__Task directions__
Please read the email thread below on the HA Active-Active problem in Cinder and state what the current plan requires to be finished first.

__Exercise passage__
On Fri, Jul 31, 2015 at 01:47:22AM -0700, Mike Perez wrote:
On Mon, Jul 27, 2015 at 12:35 PM, Gorka Eguileor geguileo@redhat.com wrote:

I know we've all been looking at the HA Active-Active problem in Cinder
and trying our best to figure out possible solutions to the different
issues, and since current plan is going to take a while (because it
requires that we finish first fixing Cinder-Nova interactions), I've been
looking at alternatives that allow Active-Active configurations without
needing to wait for those changes to take effect.

And I think I have found a possible solution, but since the HA A-A
problem has a lot of moving parts I ended up upgrading my initial
Etherpad notes to a post [1].

Even if we decide that this is not the way to go, which we'll probably
do, I still think that the post brings a little clarity on all the
moving parts of the problem, even some that are not reflected on our
Etherpad [2], and it can help us not miss anything when deciding on a
different solution.

__Record set__

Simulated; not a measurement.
{"material": "amorphous Si₃₅N₃₃H₂₁C₁₁ at 2.658 g/cm³", "nominal_atomic_percent": {"C": 11.0, "H": 21.0, "N": 33.0, "Si": 35.0}, "how_its_cells_were_made": "Learned potentials (NEPs) cooled 6 melts of about 118 atoms (starting temperature 4000 K) at 8.7 to 35 K/ps, at the stated density. Of several coolings of each, the amorphous one of lowest energy was annealed by the learned potential PET-MAD. The amorphous ones were 1 from NEP89 and 5 from the NEP fitted to PBEsol. VASP, in r²SCAN+rVV10 without spin, then relaxed each glass's atoms at 0 K. Springs hindered gas molecules from forming while it was hot. The density is an input. So fast a quench leaves far more dangling bonds than a real film has, and the composition may really crystallise or unmix.", "cells": 6, "density": {"method": "It's an input.", "g_per_cm3": 2.66}, "pressure": {"method": "The static pressure at that density, in r²SCAN+rVV10 by our DFT code.", "known_error": "It was within 1.5 GPa of VASP's in 19 films. It depends on the quench, and isn't a prediction of a deposited film's stress.", "gpa": -1.6}, "thermal_conductivity": {"method": "Calculated by the harmonic theory of Allen and Feldman, in r²SCAN+rVV10 without spin, by our plane-wave PAW DFT code. That relaxed each cell's atoms again at its volume, to 0.003 eV/Å, and found its force constants by perturbation theory, at 500 eV and the k-point (¼, ¼, ¼). They were interpolated to 4×4×4 wavevectors, with the long-ranged forces of the Born charges. A mode's diffusivity sums its couplings to the others by the heat flux, and we gave that sum's delta function a Gaussian's standard deviation of 1.8 to 1.9 meV, which is four spacings of the lower half of the modes. The modes have Bose–Einstein statistics, and the structure is frozen at every temperature. Anharmonicity, the long free paths of sound waves, any electrons' heat and a film's interfaces are left out.", "known_error": "It failed its check, and can read far too low. For 17 films of silicon nitride, silicon and carbon at room temperature, it gave a median 0.7 of the measured value, and 0.4 to 1.0 for eight in ten. It told them apart no better than one constant does. Hydrogenated silicon came out at a third of the measured value, and a bulk diamond-like carbon at under a tenth. Three carbon films read 0.8 to 1.5 at room temperature, and 0.4 to 0.9 at 100 K.", "numerical_tests": "In tests on ten networks' cells, more k-points moved the value at 300 K by 1% or less, and the Born charges' forces by up to 3%. Twice the atoms raised silicon's by 11%. VASP's force constants, with our own sum, agreed within about 1% in one cell.", "cautions": ["Some of these results are doubtful; see the notes after them."], "at_300_k_w_per_m_k": 1.15, "its_standard_error_over_the_cells": 0.02, "by_cell_at_300_k_w_per_m_k": {"1": 1.12, "2": 1.11, "3": 1.14, "4": 1.21, "5": 1.11, "6": 1.23}, "thermal_diffusivity_at_300_k_mm2_per_s": 0.558, "by_temperature_w_per_m_k": {"100 K": 0.444, "150 K": 0.702, "200 K": 0.898, "250 K": 1.04, "300 K": 1.15, "400 K": 1.3, "500 K": 1.39, "600 K": 1.45}, "notes_on_the_results": {"cautions": ["In every cell, halving or doubling the Gaussian changes the value at 100 K by 15 to 22%."]}}, "minimum_thermal_conductivity": {"method": "Cahill and Pohl's formula, for comparison, with the speeds of sound from Voigt's averages of VASP's r²SCAN+rVV10 elastic constants. For those a learned potential proposed how the ions follow a strain.", "known_error": "For 17 films, the value at 300 K was a median 0.75 of the measured one, and 0.55 to 1.5 for eight in ten. It told them apart no better than one constant does.", "longitudinal_and_transverse_speeds_km_per_s": [9.46, 5.61], "at_300_k_w_per_m_k": 1.6, "at_high_temperature_w_per_m_k": 2.5}, "thermodynamics": {"method": "Our harmonic sums over the same r²SCAN+rVV10 modes of our DFT code, at constant volume.", "known_error": "They weren't checked against measurements. They leave out anharmonicity, expansion, the glass transition and the configurational entropy.", "heat_capacity_j_per_g_k": {"100 K": 0.178, "150 K": 0.345, "200 K": 0.506, "250 K": 0.652, "300 K": 0.778, "400 K": 0.972, "500 K": 1.1, "600 K": 1.19}, "vibrational_entropy_at_300_k_j_per_k_and_mole_of_atoms": 8.98, "zero_point_energy_mev_per_atom": 144.0}, "vibrations": {"method": "Our sums over the same harmonic r²SCAN+rVV10 modes and Allen–Feldman diffusivities of our DFT code, with the cells pooled. A participation ratio is 1 where all atoms share a mode's energy equally.", "known_error": "They weren't checked against measurements. In four cells of various glasses, VASP's wavenumbers agreed within about 5 cm⁻¹ (root mean square). So small a cell describes the lowest band poorly, and overstates a localised mode's participation ratio.", "columns": ["per cent of the modes", "their mean diffusivity in mm²/s", "per cent of the conductivity at 300 K", "their mean participation ratio at Γ", "per cent of the infrared intensity at Γ, by the Born charges of every cell"], "by_wavenumber_per_cm": {"0 to 200": [6.5, 1.282, 29.0, 0.36, 0.6], "200 to 400": [22.3, 0.65, 44.0, 0.41, 3.3], "400 to 600": [17.4, 0.433, 17.6, 0.37, 9.0], "600 to 800": [17.2, 0.19, 5.1, 0.25, 32.1], "800 to 1000": [19.5, 0.205, 3.7, 0.22, 41.3], "1000 to 1200": [7.6, 0.117, 0.5, 0.08, 6.8], "1200 to 1400": [1.5, 0.008, 0.0, 0.03, 0.8], "1400 to 1600": [0.9, 0.003, 0.0, 0.03, 0.1], "1800 to 2000": [0.2, 0.021, 0.0, 0.01, 1.4], "2000 to 2200": [0.4, 0.001, 0.0, 0.01, 0.5], "2200 to 2400": [1.4, 0.002, 0.0, 0.01, 1.2], "2400 to 2600": [0.1, 0.0, 0.0, 0.01, 0.0], "2800 to 3000": [1.1, 0.001, 0.0, 0.01, 0.5], "3000 to 3200": [2.5, 0.001, 0.0, 0.02, 0.6], "3200 to 3400": [0.4, 0.001, 0.0, 0.01, 0.5], "3400 to 3600": [0.9, 0.0, 0.0, 0.01, 0.7]}}, "dielectric_response": {"method": "Perturbation theory in r²SCAN+rVV10 by our DFT code, on a shifted 2×2×2 mesh, with the ions' part from the harmonic modes at Γ. One soft mode can dominate that part in a cell, so these are medians over every cell.", "known_error": "These weren't checked against measurements, and defect levels in a quenched cell's gap can inflate them. In 16 cells the electronic constant was a median 7% above that of a method in VASP, and the static one 11%.", "electronic_dielectric_constant": 4.59, "static_dielectric_constant": 8.68, "mean_born_charges_e": {"C": -1.84, "H": -0.02, "N": -2.51, "Si": 2.96}}, "run_times": ["r²SCAN+rVV10 relaxation, perturbation theory with a field and Allen–Feldman sums in our DFT code, 6 runs (116 to 119 atoms): 657 to 829 s each on 16 vCPUs (AMD EPYC)."]}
7.484], [-1.903, 5.781, 7.484], [1.907, 5.777, 7.496], [-1.89, 9.653, 7.501], [1.854, 3.822, 8.807], [-1.817, 7.71, 8.843], [-1.932, 3.84, 8.843], [-1.926, 11.599, 8.866], [1.896, 7.7, 8.878], [-5.782, 7.691, 8.898], [-3.921, 11.483, 10.123], [-3.754, 7.802, 10.114], [-3.842, 3.892, 10.194], [3.808, 7.679, 10.225], [-0.036, 3.828, 10.248], [0.026, 7.716, 10.365], [-4.22, 13.352, 11.522], [-3.807, 9.658, 11.534], [0.025, 1.9, 11.704], [-3.578, 6.055, 11.726], [0.061, 5.648, 11.759], [-0.011, 9.68, 11.795], [-3.408, 4.009, 12.516], [-2.078, 10.428, 12.741], [3.427, 7.572, 12.774], [-5.62, 9.28, 12.782], [-5.542, 6.849, 12.851], [1.828, 5.455, 13.049], [-1.788, 6.602, 13.129], [-1.87, 1.965, 13.149], [-0.668, 8.478, 13.488], [-3.35, 12.949, 13.47], [-0.888, 4.549, 13.52], [-4.184, 10.757, 13.813], [1.357, 7.543, 13.925], [-1.326, 12.078, 13.978], [0.332, 1.552, 14.081], [-3.362, 5.601, 14.44], [-2.546, 3.509, 14.718], [-4.863, 8.344, 14.805], [-4.047, 14.518, 14.987], [-1.715, 9.834, 14.959], [0.71, 4.97, 15.031], [-2.505, 7.702, 15.378], [-5.677, 6.12, 15.451], [-4.784, 12.304, 15.465], [0.602, 9.152, 15.518], [-0.42, 2.981, 15.544], [1.648, 6.842, 16.144], [-0.587, 11.494, 16.141], [-6.785, 8.458, 16.2], [-1.374, 5.284, 16.073], [-3.764, 9.953, 16.052], [-0.6, 7.52, 16.636], [-2.857, 12.161, 16.688], [-1.381, 1.337, 16.793], [-3.606, 6.043, 16.666], [-6.008, 10.691, 16.623], [2.459, 5.342, 17.656], [0.147, 9.966, 17.669], [-6.023, 6.888, 17.651], [-0.707, 3.817, 17.69], [-2.947, 8.445, 17.562], [0.174, 6.024, 18.159], [-2.132, 10.635, 18.17], [3.258, 7.542, 18.24], [-2.926, 4.49, 18.213], [-5.192, 9.147, 18.146], [-1.003, 8.328, 18.835], [-3.278, 12.967, 18.874], [-1.773, 2.155, 18.951], [-4.032, 6.813, 18.822], [1.319, 3.715, 18.816], [1.24, 7.669, 19.414], [-1.034, 12.265, 19.422], [0.547, 1.491, 19.369], [-1.789, 6.116, 19.395], [-4.104, 10.755, 19.393], [0.575, 5.23, 20.341], [-1.748, 9.836, 20.362], [-4.06, 14.487, 20.41], [-2.535, 3.686, 20.43], [-4.79, 8.334, 20.316], [-4.873, 12.276, 20.895], [0.484, 9.14, 21.028], [-5.631, 6.092, 20.904], [-0.227, 3.011, 20.872], [-2.539, 7.64, 20.911]]}}], "notes_on_the_results": {"notes": ["in cells 1, 2, 3 and 4 the two interfaces together are rich in the semiconductor's anions, as the search could choose among a face's endings and add atoms; a real contact with fewer to draw on could have another barrier", "the search could add or remove atoms at the chemical potentials given, as if from a reservoir, and the interface energy includes what that gained; had the two crystals been their only source, with pure elements left over, the same cells would give 2.04 J/m², or less if those elements reacted in turn"]}, "run_times": ["structure search with the learned potential PET-MAD, 6 runs (131 to 245 atoms): 503 to 1,375 s each on 16 vCPUs (AMD EPYC, Intel Xeon).", "r²SCAN relaxation in our DFT code, 2 runs (194 to 245 atoms): 539 to 984 s each on 16 vCPUs (Intel Xeon).", "r²SCAN single point in our DFT code (245 atoms): 1,072 s on 60 vCPUs (AMD EPYC).", "r²SCAN relaxation in our DFT code, 2 runs (226 to 244 atoms): 293 to 407 s each on 60 vCPUs (AMD EPYC).", "r²SCAN single point in our DFT code, 3 runs (194 to 244 atoms): 222 to 237 s each on 60 vCPUs (AMD EPYC)."]}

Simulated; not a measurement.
{"formula": "KSn2(PO4)3", "space_group": "R-3", "property": "Seebeck coefficient against doping and temperature", "of": {"carriers": "holes"}, "method": {"name": "Boltzmann equation at a constant relaxation time, on HSE06's bands with spin–orbit coupling, as our own script fitted them to its levels and r²SCAN's", "program": "The DFT code and BoltzTraP2 26.3.1", "known_error": "In our only tests with gaps over 1 eV in r²SCAN, on three oxides and TiCoSb, whose gaps reach 2.2 eV, it fell short of all 14 measured coefficients, typically by a third."}, "notes": ["BoltzTraP2 interpolated the bands from 62 k-points that symmetry leaves distinct, and misses further points near the edges by about 3 meV.", "Each mass is that of one parabolic band with as many holes and the same conductivity or Seebeck coefficient.", "The values without an axis are for grains of all orientations side by side.", "While one sign of carrier conducts, the coefficient depends on how the relaxation time changes with energy, and not on its length. The second set of values has scattering in proportion to the density of states, which in doped crystals missed measurements by more, nearly always falling short, and sometimes had the wrong sign.", "Doping only moves the Fermi level in the static crystal's bands, which is crude at 10²¹ per cm³. Phonon drag and polarons are left out, and whether the crystal can be so doped or so heated isn't calculated.", "The remaining notes are on the crystal's structure and ground state.", "The gap in r²SCAN is typically 20 to 30% too narrow, by our tests."], "caution": "Some of these results are doubtful; see the notes after them.", "structure": {"cell": {"a": 8.362, "c": 23.667}, "sites": [["K", "3a", 0, 0, 0], ["K", "3b", 0, 0, 0.5], ["Sn", "6c", 0, 0, 0.1478], ["Sn", "6c", 0, 0, 0.3462], ["P", "18f", 0.0002, 0.29, 0.2505], ["O", "18f", 0.0261, 0.2134, 0.1947], ["O", "18f", 0.032, 0.8298, 0.0926], ["O", "18f", 0.0762, 0.8582, 0.3995], ["O", "18f", 0.085, 0.8556, 0.7025]], "relaxed_in": "r²SCAN", "starting_structure": "a measured one from the Crystallography Open Database"}, "values": {"net_doping_per_cm3": [1e+18, 1e+19, 1e+20, 1e+21], "seebeck_coefficient_microvolt_per_K": {"300 K": [779, 580, 382, 182], "600 K": [828, 630, 432, 233], "900 K": [871, 672, 474, 277]}, "seebeck_coefficient_with_scattering_by_density_of_states_microvolt_per_K": {"300 K": [783, 585, 387, 196], "600 K": [835, 636, 438, 239], "900 K": [868, 670, 472, 273]}, "seebeck_coefficient_by_axis_microvolt_per_K": {"a": {"300 K": [769, 571, 372, 172], "600 K": [822, 624, 425, 227], "900 K": [865, 667, 469, 272]}, "c": {"300 K": [792, 593, 395, 194], "600 K": [836, 638, 439, 240], "900 K": [877, 678, 480, 283]}}, "conductivity_over_relaxation_time_1e18_per_ohm_m_s": {"300 K": [0.0014, 0.014, 0.14, 1.3], "600 K": [0.00089, 0.0089, 0.088, 0.82], "900 K": [0.00068, 0.0068, 0.068, 0.65]}, "conductivity_over_relaxation_time_by_axis_1e18_per_ohm_m_s": {"a": {"300 K": [0.0013, 0.013, 0.12, 1.1], "600 K": [0.00073, 0.0073, 0.073, 0.67], "900 K": [0.00055, 0.0055, 0.055, 0.52]}, "c": {"300 K": [0.0018, 0.018, 0.18, 1.6], "600 K": [0.0012, 0.012, 0.12, 1.1], "900 K": [0.00094, 0.0094, 0.094, 0.91]}}, "fermi_level_below_the_valence_band_top_eV": {"300 K": [-0.2, -0.14, -0.08, -0.01], "600 K": [-0.43, -0.31, -0.19, -0.07], "900 K": [-0.68, -0.5, -0.32, -0.13]}, "conductivity_mass_in_electron_masses": {"300 K": [20, 20, 20, 22], "600 K": [32, 32, 32, 34], "900 K": [41, 41, 42, 43]}, "seebeck_mass_in_electron_masses": {"300 K": [9.1, 9.1, 9.0, 8.2], "600 K": [6.7, 6.7, 6.7, 6.3], "900 K": [6.2, 6.2, 6.2, 6.1]}, "highest_power_factor_over_relaxation_time_1e10_W_per_m_K2_s": {"300 K": 4.2, "600 K": 4.5, "900 K": 5.0}, "doping_at_that_power_factor_per_cm3": {"300 K": 8e+20, "600 K": 1e+21, "900 K": 1e+21}, "seebeck_coefficient_at_that_power_factor_microvolt_per_K": {"300 K": 198, "600 K": 233, "900 K": 277}, "gap_of_these_bands_eV": 5.8}, "ground_state": {"method": "r²SCAN", "program": "dft", "energy_above_hull_meV_per_atom": 0, "magnetic_order": "none"}, "notes_on_the_results": {"notes": ["The holes are so heavy that they may hop rather than move in bands, which the calculation assumes.", "The bands are r²SCAN's, corrected by a fit to HSE06's own levels at 34 k-points. Near the edges the fit misses a point that is left out of it by about 1 meV, on average.", "The bands have a gap of 5.80 eV, against a gap of 4.64 eV in r²SCAN with spin–orbit coupling.", "Within 0.3 eV of their top, the valence bands have maxima at the zone-boundary point k = (0, 0.5, 1) (3 valleys), at Γ (one valley, 0.03 eV lower), at Γ (one valley, shared by 2 bands, 0.12 eV lower), at the zone-boundary point k = (0, 0, 1.5) (one valley, 0.20 eV lower) and further off at other points. Here k is in the reciprocal axes of the conventional cell. Valleys with a barrier of under 15 meV between them count as one.", "The highest power factor is sought among the dopings of 10¹⁷ to 10²¹ per cm³ that give the coefficient the carriers' own sign, and leave the Fermi level within 0.5 eV of the gap. At 600 and 900 K it is still rising at one of those limits."]}, "run_times": {"this_property": ["r²SCAN+SOC single point with band energies, 6 runs (36 atoms, 25 k-points): from 9 s (bands at 4 k-points) to 2.2 min (bands at 59 k-points) on 16 vCPUs, summing to 3.9 min.", "Gaussian-process model of a hybrid's correction to the bands, 3 runs: 1 s each on 4 vCPUs (AMD EPYC), summing to 3 s.", "HSE06+SOC single point with band energies, 5 runs (36 atoms, 2×2×2 k-mesh, bands at 6 k-points, light settings): 2.5 to 4.3 min each on 32 vCPUs (Intel Xeon), summing to 16 min.", "BoltzTraP2, band interpolation and Boltzmann transport (36 atoms, 20 bands, 62 irreducible k-points): 3 s on 4 vCPUs (AMD EPYC).", "BoltzTraP2, band interpolation and search for valleys (36 atoms, 20 bands, 62 irreducible k-points): 1 s on 4 vCPUs (AMD EPYC).", "Together these used 9.5 vCPU-hours."]}}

__Written answer__
Fixing Cinder-Nova interactions.